Before we get into how to create content guidelines, I want to cover one important topic:
Why should we open our blogs to guest posters?
Before I go any further I will say this – you don’t have to allow guest posters on your site at all, but you might want to. I’ve found that guest posters are a great fit for my lifestyle site, but I’m a bit more picky here on my business site (though I have had one amazing one!). With that said, here are the benefits of guest posts:
- A traffic boost: Ideally you’ll be opening up the slot to somebody who has a similar audience to you, but not identical. The thought is that they can create a post that both of your audiences will love and from there they will drive traffic by promoting it on their social media. Their audience will come to your blog to read the post, and your audience will read the post and click over to their site and check them out.
- Building relationships: You know that I’m all about finding your blogging tribe, and once you find them a good way to say, ‘hey, I like you and what you’re doing’ is to offer them a spot on your blog. They might reciprocate, but even if they don’t you’re still getting a great post out of it.
- Consistency: If you want to publish twice a week it’s going to be a huge weight off of your shoulders if every fourth post is a guest poster. Writing eight posts a month might not seem difficult – but when you’re trying to balance your blog with work, school, family, friends, sleep, and life in general it can end up seeming pretty daunting.
‘”Now, Morgan. Give us the full story. What are the downsides of guest posters?”
Really, the only downside is that the post might be terrible and you’re left trying to explain to a well-intentioned blogger that you simply cannot publish what they’ve given you.
It’s awkward, trust me.
That is where content guidelines come in.
Even if you are given a terrible post, you can point to the content guidelines that you’ve already provided and say something like, “I really love the idea of your post, but I can’t publish it because you took a very aggressive tone and if you refer back to the content guidelines I like my site to stay friendly and upbeat.”
That sounds a lot better than, “You sounded rude and I don’t like that.”
You can make your content guidelines as strict or as loose as you want to. Personally, I like to cover all of my bases and I created a pretty in-depth guide.
I am going to cover the main points that you might want to include in your guidelines, but of course, you can omit some or add some, too.
What should you include in you content guidelines?

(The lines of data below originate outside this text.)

Q: What does MACE-MPA-0 (machine-learned potential) give for a nanosheet of Al7GaTe2Se2S4?
A: The ΔE_mix vs. isostructural 2D Al4TeSeS2 and 2D Ga4TeSeS2 is -10.81 meV per atom.

Q: What does PBEsol give for a (110)-cut slab of PdAl intermetallic (slab thickness of about 9 Å)?
A: The theoretical VBM–CBM gap is 0.00 eV.

Task: estimate the PBEsol result for the (010) Ga3AlP2As2 surface (Cm, monoclinic) (slab thickness = 3.9 Å).
Answer: theoretical E_g^dir 1.910 eV

Q: What does Stillinger-Weber (force field) give for Zn7CdS4Se3Te (Pm)?
A: The bulk modulus B is 80 GPa.

Q: What does PBEsol give for the (110) body-centered cubic tantalum surface (slab thickness = 9.4 Å) (remark: doubtful: it includes the strain energy of another functional's geometry)?
A: The E_surf is 2.57 J m-2.
As measured, Ta (Im-3m) has a mean surface energy of 2.5 J/m² (solid at melting point).

Task: estimate the MACE-MPA-0 (machine-learned potential) result for the (11-20) surface of MgPtO2 (R-3m) (8.9 Å film).
Answer: E_surf 0.84 J m-2

Task: estimate the PBE result for the (110) surface of Ta2W2Mo intermetallic (I4mm, tetragonal) (slab thickness = 9.1 Å).
Answer: E_surf 2.91 J m-2

Q: What does r2SCAN+D3(BJ)-ATM give for the (11-20) surface of copper aluminum gallium oxide Cu2AlGaO4 (P-3m1, trigonal) (slab thickness = 4.4 Å)?
A: The CBM depth below vacuum is 3.51 eV.

Q: What does PBEsol give for the (010) surface of tantalum niobium phosphide TaNbP2 (Pc, monoclinic) (slab thickness = 14.1 Å)?
A: The work function φ is 4.07 eV.

Q: What does HSE06 give for the scandium aluminum oxide ScAl3O6 (P-3m1, trigonal)?
A: The theoretical VBM–CBM gap is 5.78 eV.

Q: What does LDA (VWN) give for Sc3AlIn2N6 (C2/m)?
A: The average electron effective mass is 0.53 m₀.

Q: What does PBEsol give for the hafnium zirconium niobium nitride Hf2Zr2NbN5 (R3m, rhombohedral)?
A: The average DOS within approximately ±0.4 eV of the Fermi level is 0.332 states/eV per atom.

Task: estimate the HSE06@PBE result for the (001) surface of sodium beryllium oxide Na2Be2O3 (P21/c, monoclinic) (slab thickness = 12.3 Å).
Answer: theoretical VBM–CBM gap 4.59 eV

Q: What does MACE-MPA-0 (machine-learned potential) give for YCoNi4 intermetallic (Cmmm, orthorhombic)?
A: The v_t (polycrystal) is 3.007 km s⁻¹ and the Debye temperature from elastic constants is 417.2 K.

Task: estimate the r2SCAN+SOC result for a (10-11)-cut slab of ThCu2 intermetallic (~10 Å thick, outermost Cu replaced by Al).
Answer: average DOS within approximately ±0.2 eV of the Fermi level 0.630 states/eV per atom

Q: What does GLLB-SC give for a nanosheet of Ge4S2SeTe (Pm, monoclinic) (1 layer thick)?
A: The theoretical VBM–CBM gap is 1.89 eV.

Task: estimate the HSE06 result for the (110) antifluorite potassium oxide surface (slab thickness = 6.7 Å).
Answer: CBM depth below vacuum 1.37 eV

Q: What does LDA give for Al replacing Si (next to 1 Si and 3 Sn) in Si2GeSn (P3m1, trigonal) (substituted fraction x = 1/18)?
A: The theoretical occupied-unoccupied gap is 0.000 eV.

Task: estimate the r2SCAN result for the (11-20) surface of lithium cadmium zinc phosphide Li2CdZnP2 (R3m, rhombohedral) (slab thickness = 8.4 Å).
Answer: theoretical E_g^dir 1.449 eV

Task: estimate the r2SCAN result for a neutral Si vacancy (site 2 of 2) in HfZrSi2O8 (I-4m2) (36-atom cell).
Answer: mean outward relaxation of the nearest neighbours around the defect 0.057 Å and displacement d_max of the most displaced host atom 0.098 Å

Q: What does r2SCAN+D3(BJ) give for Al2CTe (R3m, rhombohedral)?
A: The harmonic average of the effective mass of holes over crystal directions is 0.281 m₀.

Q: What does PBE give for P replacing Se (6-fold site) in BaTiSe2H2 (Pmm2, orthorhombic) (substituted fraction x = 1/8)?
A: The maximum atom-resolved spin moment is 0.266 μB.

Q: What does PBE give for the (110) face-centered cubic ruthenium surface (slab thickness = 9.4 Å)?
A: The average DOS within approximately ±0.2 eV of the Fermi level is 1.409 states/eV per atom.

Q: What does PBE give for the (101) surface of CuO (P42/mmc) (7.7 Å film)?
A: The E_surf is 0.58 J m-2.

Q: What does PBEsol give for Sn replacing Sb (site 2 of 2) in a sheet of GeSb2SeTe3 (biaxial ε_∥ = +1%, doping level 1 in 8)?
A: The unit cell dimension a is 4.167 Å, the thickness t measured between outermost atomic centres is 10.78 Å, the mean dopant-site bond length (CN = 6) is 3.061 Å and the relative change in area per atom is 0.000 %.

Task: estimate the HSE06@PBE result for the (11-20) surface of CdZnSSe (R3m) (10.0 Å film).
Answer: theoretical E_g^dir 2.492 eV
In the lab, Cd0.5Zn0.5S0.5Se0.5 (wurtzite, P63mc) shows a band gap of 2.43 eV (film, 300 K, optical transmission).

Q: What does HSE06 give for a nanosheet of BiSbSe3 (R3m, rhombohedral) (layer count 2) (remark: doubtful)?
A: The CBM depth below vacuum is 4.89 eV.

Task: estimate the MACE-MPA-0 (machine-learned potential) result for Se replacing P in Al2NP (P3m1, trigonal) (substituted fraction x = 1/9).
Answer: ΔE_sub -0.07 eV

Task: estimate the PBEsol result for In2Ga2AsN3 (Fmm2, orthorhombic).
Answer: average distance between As and its 4 nearest neighbours 2.433 Å

Q: What does PBE0@PBE give for the (100) SrSbBr surface (Fdd2, orthorhombic) (slab thickness = 3.7 Å) (remark: doubtful: the cells may differ in a second way, such as a distortion that only some of them made, so their differences needn't come from the stated change)?
A: The theoretical VBM–CBM gap is 2.93 eV.

Task: estimate the MACE-MPA-0 (machine-learned potential) result for InSn3 (I4/mmm) (remark: doubtful: it relaxed to a cell whose proportions differ from the given one's by over 8%).
Answer: Hill-averaged shear modulus G_H 6.53 GPa, polycrystalline Young's modulus (Hill) 18.66 GPa, largest normal-mode wavenumber at the simulation cell's Brillouin-zone center 95.78 cm⁻¹, mixing enthalpy (reference states: In and Sn, both in space group I4/mmm) -3.959 meV per atom and Poisson's ratio (Voigt–Reuss–Hill average) 0.428

Q: What does r2SCAN give for Y3ScIn4Al4N12 (P3m1)?
A: The harmonic average of the effective mass of holes over crystal directions is 0.726 m₀ and the mixing energy relative to ScInAlN3 and YInAlN3 in the P3m1 structure is 6.973 meV per atom.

- Post length. If you are a stickler for post length like I am, you have to include this. I won’t publish a guest post that is shorter than 750 words for SEO reasons, and if my guest poster is used to writing 300-word posts they might look at my guidelines and realize we are not a great fit, which is fine!
- I recommend making your guest post requirements slightly shorter than the standard you hold for yourself. My personal posts typically are all at least 1000 words, but after adding in an introduction and the author bio to my guest poster’s submission it tends to meet that threshold.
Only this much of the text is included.